Varadkar wants to double Ireland’s global presence
Taoiseach unveils plans for more diplomatic staff, embassies and agencies worldwide
Double Irish: Leo Varadkar TD outlined his “Ireland’s Global Footprint 2025” plan at an Enterprise Ireland breakfast in Toronto during his official visit to Canada
Ireland’s international presence will be doubled in less than a decade through increased diplomatic staff and a greater number of embassies and agencies, Taoiseach Leo Varadkar has said.
Mr Varadkar said he wants to double Ireland’s representation around the world through its network of embassies and agencies focusing on investment, tourism, culture and food.
In his speech, Mr Varadkar said he wanted to outline “Ireland’s place in the world in the years ahead” and sought to cast his announcement as a “major statement on Ireland’s future foreign policy”.
“Ireland is emerging from what has been a lost decade for many of our citizens, and it is clear to me that we are emerging with a greater sense of self-confidence and ambition for what we can do as a country,” he said.
“That national self-confidence requires that we always be ambitious, visible and active in promoting the interests of our nation on the international stage.”

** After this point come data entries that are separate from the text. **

First-principles data

Crystal & Symmetry & System & Theory & Electronic density of states near the Fermi level (within about 0.2 eV) [states/eV per atom] \\
\hline
Au$_3$Sc$_4$Ge & R-3m, rhombohedral & (10-10)-oriented surface, thickness t = 6.8 Å & DFT (LDA) & 0.843 \\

First-principles data

crystal & space group & system & method & remark & ⁹¹Zr dipolar hyperfine term T (A∥ = a_iso + 2T) [MHz] \\
\hline
monoclinic ZrO2 & P21/c & hydrogen in an interstitial position paired with nitrogen at the oxygen position, charge -1, spin 1/2, on the O site with 3 Zr at a mean 2.09 Å, about C1 symmetry, nucleus: Zr with 7 O at 2.09 to 2.27 Å, 3.3 Å from the atom with the most spin & r2SCAN on HSE06 geometries & hardly checked against measurements for such a metal; this charge is never the stable one; the orbital term is left out, and may be large; the isotropic part lacks core polarization; in a test radical the isotropic part was over 25% off the all-electron value & -5.69 \\
ZrHfO4 & Pc & missing hafnium atom, polar orthorhombic phase, Hf and Zr in alternate (001) planes, charge -1, spin 1/2, about C1 symmetry, nucleus: Zr with 7 O at 2.02 to 2.42 Å, 2.42 Å from the atom with the most spin & r2SCAN on HSE06 geometries & the state is in doubt; the isotropic part lacks core polarization; in a test radical the isotropic part was over 25% off the all-electron value & -1.63 \\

He said to fulfil the ambition of Ireland as “an island at the centre of the world . . . we need to greatly increase our international presence.”

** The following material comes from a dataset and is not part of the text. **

{"formula": "InGaMgO4", "sg": "R3m", "case": "-3% (0001) biaxial strain", "xc": "PBEsol", "volume per atom [Å^3/atom]": 11}
{"formula": "VCo2Ge", "sg": "Fm-3m", "case": "at a pressure of 8 GPa", "xc": "PBEsol", "a [Å]": 5.628, "volumetric mass density [g/cc]": 8.998, "average nearest-neighbour interatomic distance [Å]": 2.437, "shortest Ge nearest-neighbour distance [Å]": 2.437, "longest Ge–X distance (X = first-shell neighbor) [Å]": 2.437, "volume change [%]": -3.282}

Mr Varadkar said his new plan will set out milestones between now and its completion, and will outline the benefits it will bring in “greater investment, tourism and trade; stronger links with our diaspora and increased cultural exchange”.
“This is a country where we really do get huge value for limited resources and where I – and I imagine everyone in this room – can clearly see what the benefits would be from an increased diplomatic and agency presence.”
The Taoiseach said that “some nations have lost their sense of place and self-confidence in this interdependent world of ours”, but added that Ireland and Canada “retain a strong and deep commitment to openness, multilateralism, individual freedom and free trade”.
He claimed he and Canadian prime minister Justin Trudeau are both “convinced that this is a genuine moment of opportunity for our two countries”.
The cost of the new plan will not be known until the plan is finalised this year, and in some cases could be the allocation of new staff to existing missions or offices, and other cases opening new offices entirely.
Mr Varadkar gave the example of New Zealand, where there is no Irish embassy, and the fact that the IDA has no presence in Canada, an area that will be addressed by the strategy. He added there is no permanent Irish representation in important cities such as Los Angeles and Mumbai.
“In part we need it as response to Brexit. Because of Brexit, Ireland needs to get out there in the world a bit more, expand our markets, let other parts of the world know about our culture.
“But even if Brexit wasn’t happening, we should do it anyway because it makes sense. If you compare us to similar-sized countries like Denmark, for example, they have a much greater presence around the world than we do and we should be trying to catch up with that.”